Inference Requests¶
The Inference Server can be inferenced through the TorchServe Inference API. Find out more about it in the official TorchServe Inference API documentation.
Server Configuration
Variable | Value |
---|---|
inference_server_endpoint | localhost |
inference_port | 8080 |
The following are example cURL commands to send inference requests to the Inference Server.
Ping Request¶
To find out the status of a TorchServe server, you can use the ping API that TorchServe supports:
curl http://{inference_server_endpoint}:{inference_port}/ping
Example¶
curl http://localhost:8080/ping
Note
This only provides information on whether the TorchServe server is running. To check whether a model is successfully registered on TorchServe, you can list all models and describe a registered model.

_Exercise description:_ According to the Inference Server text, what value is given for the variable inference_port?

_Data supplied:_
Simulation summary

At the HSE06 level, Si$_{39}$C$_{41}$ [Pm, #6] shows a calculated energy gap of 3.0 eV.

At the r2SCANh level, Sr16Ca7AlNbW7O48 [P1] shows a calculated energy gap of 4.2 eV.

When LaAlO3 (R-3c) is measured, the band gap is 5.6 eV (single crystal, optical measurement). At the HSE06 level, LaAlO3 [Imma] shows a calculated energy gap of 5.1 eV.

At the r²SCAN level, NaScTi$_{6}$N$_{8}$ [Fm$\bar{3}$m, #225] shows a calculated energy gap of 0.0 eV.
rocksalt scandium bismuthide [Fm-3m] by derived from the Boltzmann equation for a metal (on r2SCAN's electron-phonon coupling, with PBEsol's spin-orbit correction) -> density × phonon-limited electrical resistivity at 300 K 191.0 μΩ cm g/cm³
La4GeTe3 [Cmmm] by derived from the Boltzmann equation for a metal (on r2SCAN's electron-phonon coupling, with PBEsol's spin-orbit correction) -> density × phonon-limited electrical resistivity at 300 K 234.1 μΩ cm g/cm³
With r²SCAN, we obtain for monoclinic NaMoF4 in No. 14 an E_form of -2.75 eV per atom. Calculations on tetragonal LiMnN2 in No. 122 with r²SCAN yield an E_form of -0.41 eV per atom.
==
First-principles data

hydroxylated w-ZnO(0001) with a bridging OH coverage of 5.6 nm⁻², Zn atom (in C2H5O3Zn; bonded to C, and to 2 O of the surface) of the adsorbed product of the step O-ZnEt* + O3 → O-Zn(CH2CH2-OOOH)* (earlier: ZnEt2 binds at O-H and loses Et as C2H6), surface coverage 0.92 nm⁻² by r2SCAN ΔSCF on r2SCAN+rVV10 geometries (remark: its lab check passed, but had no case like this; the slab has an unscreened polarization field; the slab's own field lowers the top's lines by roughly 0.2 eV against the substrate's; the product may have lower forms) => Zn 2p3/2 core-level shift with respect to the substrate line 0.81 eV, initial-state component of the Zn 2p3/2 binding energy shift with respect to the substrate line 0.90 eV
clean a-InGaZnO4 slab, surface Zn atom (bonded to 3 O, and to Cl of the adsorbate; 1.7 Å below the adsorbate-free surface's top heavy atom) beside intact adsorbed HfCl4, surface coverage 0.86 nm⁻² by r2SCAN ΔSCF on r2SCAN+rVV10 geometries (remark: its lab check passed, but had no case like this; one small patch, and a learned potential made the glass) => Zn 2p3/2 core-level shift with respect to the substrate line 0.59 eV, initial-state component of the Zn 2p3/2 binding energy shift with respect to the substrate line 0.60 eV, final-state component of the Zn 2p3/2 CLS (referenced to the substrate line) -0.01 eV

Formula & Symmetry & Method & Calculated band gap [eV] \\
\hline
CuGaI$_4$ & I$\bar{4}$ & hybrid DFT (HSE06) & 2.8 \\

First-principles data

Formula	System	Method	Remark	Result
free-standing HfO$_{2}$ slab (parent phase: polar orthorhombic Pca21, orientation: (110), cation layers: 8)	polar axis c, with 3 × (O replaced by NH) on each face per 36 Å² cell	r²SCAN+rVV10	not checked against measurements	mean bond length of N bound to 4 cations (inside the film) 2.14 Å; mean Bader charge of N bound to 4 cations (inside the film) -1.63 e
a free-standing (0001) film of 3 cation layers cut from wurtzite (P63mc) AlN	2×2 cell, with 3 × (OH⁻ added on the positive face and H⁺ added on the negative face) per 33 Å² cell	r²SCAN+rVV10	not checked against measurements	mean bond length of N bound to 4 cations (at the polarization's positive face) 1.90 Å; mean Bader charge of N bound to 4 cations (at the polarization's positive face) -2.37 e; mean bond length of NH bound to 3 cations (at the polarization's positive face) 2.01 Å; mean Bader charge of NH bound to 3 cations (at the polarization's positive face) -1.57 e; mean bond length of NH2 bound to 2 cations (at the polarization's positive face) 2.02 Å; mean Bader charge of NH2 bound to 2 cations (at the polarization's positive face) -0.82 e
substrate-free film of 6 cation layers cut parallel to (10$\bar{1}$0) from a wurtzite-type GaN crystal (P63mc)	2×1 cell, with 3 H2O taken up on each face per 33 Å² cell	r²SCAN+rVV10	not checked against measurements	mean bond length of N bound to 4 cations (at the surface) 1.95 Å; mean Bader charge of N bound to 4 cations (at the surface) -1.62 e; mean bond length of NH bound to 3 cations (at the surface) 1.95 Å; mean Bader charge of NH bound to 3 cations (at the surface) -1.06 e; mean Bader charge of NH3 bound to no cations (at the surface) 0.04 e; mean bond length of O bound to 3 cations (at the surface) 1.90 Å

_Output of the task:_ 8080